H.R. 7721 Combating Regulatory Abuse, Closing Known Deficiencies, and Overseeing Waste Nationwide Act (CRACKDOWN Act): This bill would give the U.S. Department of Health and Human Services (HHS) new power to freeze 100% of a state’s child care funds for state administrative errors. Uses an arbitrary, low-risk threshold standard that isn’t about fraud and eliminates state due process. This doesn’t reduce fraud and would needlessly punish thousands of families who rely on federal child care assistance and destabilize a state’s child care sector.
H.R. 7723 Safeguarding Taxpayer Dollars in Child Care Act: This bill requires HHS and USDA to penalize providers unfairly, including permanently barring child care providers from receiving federal child care funds and participation in the Child and Adult Care Food Program (CACFP). This puts providers who haven’t committed fraud at risk of losing their business and could make them less willing to serve families with CCDF subsidies. This could have a chilling effect on providers serving families with subsidies, making it harder for these families to find the care they need. It also means that more child care programs could close altogether and more families - including those who don’t use subsidies - will have a harder time finding and affording child care.
Regarding CACFP, the bill would further undermine the existing and deeply flawed Serious Deficiency (SD) process to trigger disbarment from the entire program. CACFP ensures that the participating child care centers, family child care homes, Head Start programs, afterschool programs, and emergency shelters serve healthy meals and snacks. States currently administer CACFP with strong oversight systems created by USDA, designed to detect and prevent integrity concerns. SD is inconsistently applied and often triggered by minor errors- not fraud or misconduct- and should not result in termination from either CACFP or CCDF.
H.R. 7726 No Funds for Repeat Child Care Violations Act: This bill would require HHS to permanently bar child care providers from receiving federal funds for non-fraudulent actions, such as incomplete paperwork, like missing signatures. This puts providers who haven’t committed fraud at risk of losing their business if they serve families paying with CCDF subsidies. It could have a chilling effect on providers serving families with subsidies, making it harder for those families to find the care they need. It also means that more child care programs could close altogether, and more families - including those who don’t pay with subsidies - will have a harder time finding and affording child care.
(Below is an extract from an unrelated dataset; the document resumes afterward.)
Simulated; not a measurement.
{"formula": "La2CoInBi", "space_group": "P4/mmm", "property": "optical response and colour of a metal", "method": {"name": "r²SCAN+rVV10", "program": "dft", "known_error": "In our tests on 21 metals, its reflectance near 633 nm missed the measured one by 4 percentage points in the median, but by 19 to 28 in copper, TiN and AuAl₂, and in an earlier test by 38 in VN."}, "notes": ["The spectrum is that of independent particles, without local fields or spin–orbit coupling. The free electrons' damping isn't calculated, but taken as 0.1 eV. The transitions between bands are smeared by 0.1 eV, and their lifetimes, which would smooth peaks and dips, are left out.", "A reflectance is a flat surface's at normal incidence, and the colour is that of its mirror reflection in daylight. They and ε are means over polarisations. The film is free-standing and has that mean ε, and the sunlight is AM1.5G. The sphere is far smaller than the wavelength, and a value for a range is a mean over photon energy.", "r²SCAN+rVV10 misplaces the f levels of La, so the transitions from or to them are unreliable.", "The lowest plasmon is taken as the first energy at which ε₁ rises through zero with an ε₂ under 2, or under 5 if that zero is sharp. The strongest peak of energy loss can lie far higher. Over 8 eV ε₁ often grazes zero, so the plasmon can be many eV wide, and another zero could have counted. Its energy hasn't been tested against measurement.", "The remaining notes are on the crystal's structure and ground state.", "r²SCAN puts the magnetic metals Cr, Fe and Co too low in energy beside many of their compounds, so one that has been made can seem unstable, most of all where that element is among its competing phases."], "values": {"unscreened_plasma_energy_of_free_electrons_eV": 3.59, "least_unscreened_plasma_energy_over_polarisations_eV": 3.22, "polarisation_of_plasmon_and_onset": "across c", "lowest_plasmon_eV": 12.6, "interband_onset_eV": null, "reflectance_percent": {"450 nm": 52, "550 nm": 52, "633 nm": 54, "650 nm": 54}, "permittivity_at_633_nm": {"ε1": 4.4, "ε2": 22}, "interband_ε2": {"0.5 eV": 22, "0.75 eV": 20, "1 eV": 17, "1.25 eV": 20, "1.5 eV": 24, "2 eV": 21, "3 eV": 18, "5 eV": 7.2}, "colour_CIELAB": {"L*": 77, "a*": 1, "b*": 0, "C*": 1}, "sunlight_absorbed_by_an_opaque_piece_percent": 48, "daylight_through_a_10_nm_film_percent": 22, "width_of_hyperbolic_range_eV": 0.0, "absorption_of_a_small_sphere_in_water_um2_per_um3": {"400 to 700 nm": 12, "700 to 1350 nm": 3.8}, "mean_interband_ε2_from_800_to_2500_nm": 20}, "structure": {"cell": {"a": 5.239, "c": 4.933}, "sites": [["La", "2e", 0, 0.5, 0.5], ["Co", "1b", 0, 0, 0.5], ["In", "1a", 0, 0, 0], ["Bi", "1c", 0.5, 0.5, 0]], "relaxed_in": "r²SCAN+rVV10", "starting_structure": "a calculated one from the Alexandria database"}, "ground_state": {"method": "r²SCAN+rVV10", "program": "dft", "energy_above_hull_meV_per_atom": 157, "magnetic_order": "none"}, "notes_on_the_results": {"notes": ["The free electrons' plasma energy is 3.59 eV (3.8 across c and 3.2 along c). The plasmon is given for light polarised across c, where the crystal conducts best. That polarisation's ε₁ first rises through zero at 0.82 eV, but with an ε₂ of 25 that is too damped to count as a plasmon. The lowest zero that is sharp, or has little loss, is the plasmon at 12.60 eV.", "Up to 8 eV, the mean ε₂ of the transitions between bands has a local peak of 25 at 1.6 eV. For light polarised across c, the ε₂ of the transitions between bands is already over 1 at 0.3 eV, the lowest energy that is looked at, so no onset is given. A clear window, in which it stays under 1 just above the plasmon, is looked for only where the plasmon lies under 5 eV.", "At 633 nm, by axis, ε is −1.1 + 26i across c and 16 + 14i along c. Depending on the polarisation, it reflects 59% across c and 44% along c, a contrast of 14 points by the unrounded values.", "The absorption of a small sphere of it in water has no strong, clear peak between 0.5 and 5 eV, but rises to 74 μm² per μm³ by 5 eV. The sphere's plasmon needs ε₁ near −3.5 and a small ε₂.", "From 2.76 eV to 3.38 eV, ε₁ is negative for one polarisation and positive for another, and that is the widest of several such stretches. But to count as hyperbolic it has to be larger in size than ε₂ in both, and no such range is 0.05 eV wide. Within that stretch it comes nearest at 2.93 eV, where ε is −3.3 + 19i across c and 3.1 + 18i along c."]}, "run_times": {"this_property": ["r²SCAN+rVV10 single point with independent-particle optics (5 atoms, 432 k-points, 102 bands, k·p interpolation between the k-points): 64 s on 4 vCPUs (AMD EPYC)."]}}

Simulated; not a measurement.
{"formula": "C8H24Cu5N34", "space_group": "P-1", "property": "electric field gradients and quadrupole couplings", "method": {"name": "r²SCAN+rVV10", "program": "dft", "known_error": "In our tests on 74 crystals, none a known magnet or with a U, 83 quadrupole couplings lay typically 10% from the measured ones, but small ones can be far off, and in four salts with nearly degenerate d orbitals Fe's Mössbauer splittings were mostly 1.6 to 3 times too large."}, "notes": ["The gradients are for atoms at rest. Vzz is the tensor's principal value of largest size. A coupling is the size of eQVzz/h, for the isotope's tabulated quadrupole moment Q (Stone, IAEA, INDC(NDS)-0833, 2021). A site's number counts its element's sites in the structure's order.", "The gradients are those of the magnetic state, whose order, uneven filling of the orbitals or slight distortion can give a site a gradient or an asymmetry that the structure's symmetry forbids. Where it makes a site's atoms differ, the largest is given. An NQR line leaves out the hyperfine field of that order, which would split it.", "Our tests had no ²H, and no ¹⁴N in a molecule. Where water or a CH₃, NH₃ or NH₄ group turns, a measured coupling is an average, and can be far smaller.", "The remaining notes are on the crystal's structure and ground state.", "r²SCAN makes azides too stable beside N₂. So an azide can seem stable though the real one would release energy by giving off N₂.", "Without a U, the gap in r²SCAN+rVV10 of a compound with moments on an open d shell can be several times too narrow.", "r²SCAN+rVV10 can choose the wrong magnetic order, or give one to a crystal that really has none."], "caution": "Some of these results are doubtful; see the notes after them.", "values": {"sites": {"Cu1": {"Vzz_1e21_V_per_m2": -8.54, "asymmetry": 0.02, "Vzz_axis": "at 84° to its shortest bond (to N)", "isotope": "63Cu", "quadrupole_coupling_size_MHz": 45.4, "highest_NQR_line_MHz": 22.7}, "Cu2": {"Vzz_1e21_V_per_m2": -8.67, "asymmetry": 0.48, "Vzz_axis": "at 87° to its shortest bond (to N)", "isotope": "63Cu", "quadrupole_coupling_size_MHz": 46.1, "highest_NQR_line_MHz": 23.9}, "Cu3": {"Vzz_1e21_V_per_m2": -8.77, "asymmetry": 0.26, "Vzz_axis": "at 79° to its shortest bond (to N)", "isotope": "63Cu", "quadrupole_coupling_size_MHz": 46.7, "highest_NQR_line_MHz": 23.6}, "C1": {"Vzz_1e21_V_per_m2": 3.24, "asymmetry": 0.34}, "C2": {"Vzz_1e21_V_per_m2": 3.11, "asymmetry": 0.24}, "C3": {"Vzz_1e21_V_per_m2": 3.14, "asymmetry": 0.02}, "C4": {"Vzz_1e21_V_per_m2": 3.04, "asymmetry": 0.1}, "N1": {"Vzz_1e21_V_per_m2": -5.1, "asymmetry": 0.4, "isotope": "14N", "quadrupole_coupling_size_MHz": 2.52, "highest_NQR_line_MHz": 2.14}, "N2": {"Vzz_1e21_V_per_m2": 7.38, "asymmetry": 0.29, "isotope": "14N", "quadrupole_coupling_size_MHz": 3.65, "highest_NQR_line_MHz": 3.0}, "N3": {"Vzz_1e21_V_per_m2": -0.72, "asymmetry": 0.65, "isotope": "14N", "quadrupole_coupling_size_MHz": 0.358, "highest_NQR_line_MHz": 0.326}, "N4": {"Vzz_1e21_V_per_m2": 2.1, "asymmetry": 0.74, "isotope": "14N", "quadrupole_coupling_size_MHz": 1.04, "highest_NQR_line_MHz": 0.97}, "N5": {"Vzz_1e21_V_per_m2": 7.1, "asymmetry": 0.39, "isotope": "14N", "quadrupole_coupling_size_MHz": 3.51, "highest_NQR_line_MHz": 2.98}, "N6": {"Vzz_1e21_V_per_m2": -0.7, "asymmetry": 0.24, "isotope": "14N", "quadrupole_coupling_size_MHz": 0.348, "highest_NQR_line_MHz": 0.281}, "N7": {"Vzz_1e21_V_per_m2": -2.56, "asymmetry": 0.77, "isotope": "14N", "quadrupole_coupling_size_MHz": 1.26, "highest_NQR_line_MHz": 1.19}, "N8": {"Vzz_1e21_V_per_m2": -2.16, "asymmetry": 0.66, "isotope": "14N", "quadrupole_coupling_size_MHz": 1.07, "highest_NQR_line_MHz": 0.978}, "N9": {"Vzz_1e21_V_per_m2": -2.33, "asymmetry": 0.41, "isotope": "14N", "quadrupole_coupling_size_MHz": 1.15, "highest_NQR_line_MHz": 0.981}, "N10": {"Vzz_1e21_V_per_m2": 4.63, "asymmetry": 0.78, "isotope": "14N", "quadrupole_coupling_size_MHz": 2.29, "highest_NQR_line_MHz": 2.16}, "N11": {"Vzz_1e21_V_per_m2": -6.28, "asymmetry": 0.06, "isotope": "14N", "quadrupole_coupling_size_MHz": 3.11, "highest_NQR_line_MHz": 2.37}, "N12": {"Vzz_1e21_V_per_m2": -0.92, "asymmetry": 0.75, "isotope": "14N", "quadrupole_coupling_size_MHz": 0.455, "highest_NQR_line_MHz": 0.427}, "N13": {"Vzz_1e21_V_per_m2": 0.58, "asymmetry": 0.86, "isotope": "14N", "quadrupole_coupling_size_MHz": 0.286, "highest_NQR_line_MHz": 0.275}, "N14": {"Vzz_1e21_V_per_m2": -0.87, "asymmetry": 0.37, "isotope": "14N", "quadrupole_coupling_size_MHz": 0.428, "highest_NQR_line_MHz": 0.36}, "N15": {"Vzz_1e21_V_per_m2": 3.82, "asymmetry": 0.99, "isotope": "14N", "quadrupole_coupling_size_MHz": 1.89, "highest_NQR_line_MHz": 1.89}, "N16": {"Vzz_1e21_V_per_m2": 5.82, "asymmetry": 0.27, "isotope": "14N", "quadrupole_coupling_size_MHz": 2.87, "highest_NQR_line_MHz": 2.35}, "N17": {"Vzz_1e21_V_per_m2": 6.68, "asymmetry": 0.42, "isotope": "14N", "quadrupole_coupling_size_MHz": 3.3, "highest_NQR_line_MHz": 2.82}, "H1": {"Vzz_1e21_V_per_m2": 3.4, "asymmetry": 0.09, "isotope": "2H", "quadrupole_coupling_size_MHz": 0.235, "highest_NQR_line_MHz": 0.181}, "H2": {"Vzz_1e21_V_per_m2": 2.65, "asymmetry": 0.06, "isotope": "2H", "quadrupole_coupling_size_MHz": 0.183, "highest_NQR_line_MHz": 0.14}, "H3": {"Vzz_1e21_V_per_m2": 3.21, "asymmetry": 0.1, "isotope": "2H", "quadrupole_coupling_size_MHz": 0.222, "highest_NQR_line_MHz": 0.172}, "H4": {"Vzz_1e21_V_per_m2": 2.68, "asymmetry": 0.04, "isotope": "2H", "quadrupole_coupling_size_MHz": 0.185, "highest_NQR_line_MHz": 0.141}, "H5": {"Vzz_1e21_V_per_m2": 2.64, "asymmetry": 0.05, "isotope": "2H", "quadrupole_coupling_size_MHz": 0.183, "highest_NQR_line_MHz": 0.139}, "H6": {"Vzz_1e21_V_per_m2": 2.65, "asymmetry": 0.07, "isotope": "2H", "quadrupole_coupling_size_MHz": 0.183, "highest_NQR_line_MHz": 0.14}, "H7": {"Vzz_1e21_V_per_m2": 2.78, "asymmetry": 0.08, "isotope": "2H", "quadrupole_coupling_size_MHz": 0.192, "highest_NQR_line_MHz": 0.148}, "H8": {"Vzz_1e21_V_per_m2": 2.67, "asymmetry": 0.06, "isotope": "2H", "quadrupole_coupling_size_MHz": 0.185, "highest_NQR_line_MHz": 0.141}, "H9": {"Vzz_1e21_V_per_m2": 2.73, "asymmetry": 0.06, "isotope": "2H", "quadrupole_coupling_size_MHz": 0.188, "highest_NQR_line_MHz": 0.144}, "H10": {"Vzz_1e21_V_per_m2": 2.77, "asymmetry": 0.06, "isotope": "2H", "quadrupole_coupling_size_MHz": 0.192, "highest_NQR_line_MHz": 0.147}, "H11": {"Vzz_1e21_V_per_m2": 2.67, "asymmetry": 0.06, "isotope": "2H", "quadrupole_coupling_size_MHz": 0.184, "highest_NQR_line_MHz": 0.141}, "H12": {"Vzz_1e21_V_per_m2": 2.81, "asymmetry": 0.06, "isotope": "2H", "quadrupole_coupling_size_MHz": 0.194, "highest_NQR_line_MHz": 0.148}}}, "structure": {"cell": {"a": 7.543, "b": 9.247, "c": 11.048, "alpha": 112.08, "beta": 91.33, "gamma": 94.96}, "sites": [["Cu", "1a", 0, 0, 0], ["Cu", "2i", 0.3098, 0.6344, 0.1797], ["Cu", "2i", 0.3595, 0.9031, 0.0543], ["C", "2i", -0.0071, 0.6828, 0.3237], ["C", "2i", 0.1506, 0.751, 0.4212], ["C", "2i", 0.2798, 0.5021, 0.3742], ["C", "2i", 0.4677, 0.746, 0.4534], ["N", "2i", 0.0524, 0.6717, 0.194], ["N", "2i", 0.139, 0.9844, 0.149], ["N", "2i", 0.1524, 0.074, 0.2624], ["N", "2i", 0.1675, 0.1534, 0.371], ["N", "2i", 0.1947, 0.8906, 0.9044], ["N", "2i", 0.1904, 0.7807, 0.802], ["N", "2i", 0.1944, 0.6767, 0.7045], ["N", "2i", 0.1895, 0.277, 0.0438], ["N", "2i", 0.2414, 0.0609, 0.7137], ["N", "2i", 0.2713, 0.5868, 0.9886], ["N", "2i", 0.3057, 0.6617, 0.3725], ["N", "2i", 0.3227, 0.2267, 0.0528], ["N", "2i", 0.3682, 0.5154, 0.9109], ["N", "2i", 0.3877, 0.0886, 0.7536], ["N", "2i", 0.4555, 0.4462, 0.8267], ["N", "2i", 0.4535, 0.1706, 0.0688], ["N", "2i", 0.4568, 0.8816, 0.2104], ["H", "2i", 0.0225, 0.4153, 0.8798], ["H", "2i", 0.0562, 0.4343, 0.6829], ["H", "2i", 0.038, 0.7729, 0.1791], ["H", "2i", 0.1154, 0.2427, 0.6473], ["H", "2i", 0.1204, 0.7515, 0.5175], ["H", "2i", 0.1897, 0.8723, 0.4322], ["H", "2i", 0.1625, 0.4361, 0.3127], ["H", "2i", 0.2632, 0.509, 0.4743], ["H", "2i", 0.3965, 0.4417, 0.3363], ["H", "2i", 0.4181, 0.3176, 0.5848], ["H", "2i", 0.4535, 0.7556, 0.5546], ["H", "2i", 0.4888, 0.8632, 0.4518]], "relaxed_in": "r²SCAN+rVV10", "starting_structure": "a measured one from the Crystallography Open Database"}, "ground_state": {"method": "r²SCAN+rVV10", "program": "dft", "energy_above_hull_meV_per_atom": 376, "magnetic_order": "antiferromagnetic", "kind_of_order_is_decided_in_this_method": false}, "notes_on_the_results": {"notes": ["By Löwdin's projections, Cu1's d orbitals hold 9.35 electrons, and dxy + dx²−y² − (dxz + dyz)/2 − dz² is −0.52, with z along the axis of Vzz; Cu2's d orbitals hold 9.39 electrons, and dxy + dx²−y² − (dxz + dyz)/2 − dz² is −0.48, with z along the axis of Vzz; Cu3's d orbitals hold 9.37 electrons, and dxy + dx²−y² − (dxz + dyz)/2 − dz² is −0.50, with z along the axis of Vzz. These counts move charge from anions to cations, so they compare only between sites with like neighbours, and to about 0.03 electron. A positive imbalance makes Vzz more positive, but uneven p orbitals, which aren't counted, often outweigh it.", "Where the asymmetry is near 1, Vzz's sign and axis say little.", "The remaining notes are on the crystal's structure and ground state.", "Its volume ends 6% smaller than in the measured structure from which it began. The calculation leaves out thermal and zero-point expansion.", "The magnetic order is undecided, since the lowest states are too close to rank with confidence.", "The gap depends on the order: in r²SCAN+rVV10 and on the same k-points, another state, with a net moment of 1.0 μB per formula unit, has a gap that is 0.08 eV wider."]}, "run_times": {"this_property": ["r²SCAN+rVV10 single point with electric field gradients (142 atoms, 32 k-points, spin-polarised): 5.6 min on 16 vCPUs (AMD EPYC).", "r²SCAN+rVV10 single point (142 atoms, 32 k-points, spin-polarised): 7.7 min on 16 vCPUs (AMD EPYC).", "Together these used 3.5 vCPU-hours."]}}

H.R. 7724 No Waivers for Fraud Act: This bill would eliminate HHS’s ability to waive a sanction it has placed on a state. This flexibility is rarely, if ever, used but would be important to preserve for instances of capricious sanctioning of states without proof of fraud and more generally for unforeseen situations in which the Secretary and state agree that withdrawing a sanction is appropriate.
We urge lawmakers to vote NO on any package that includes these bills and instead focus on the real child care crisis facing our country.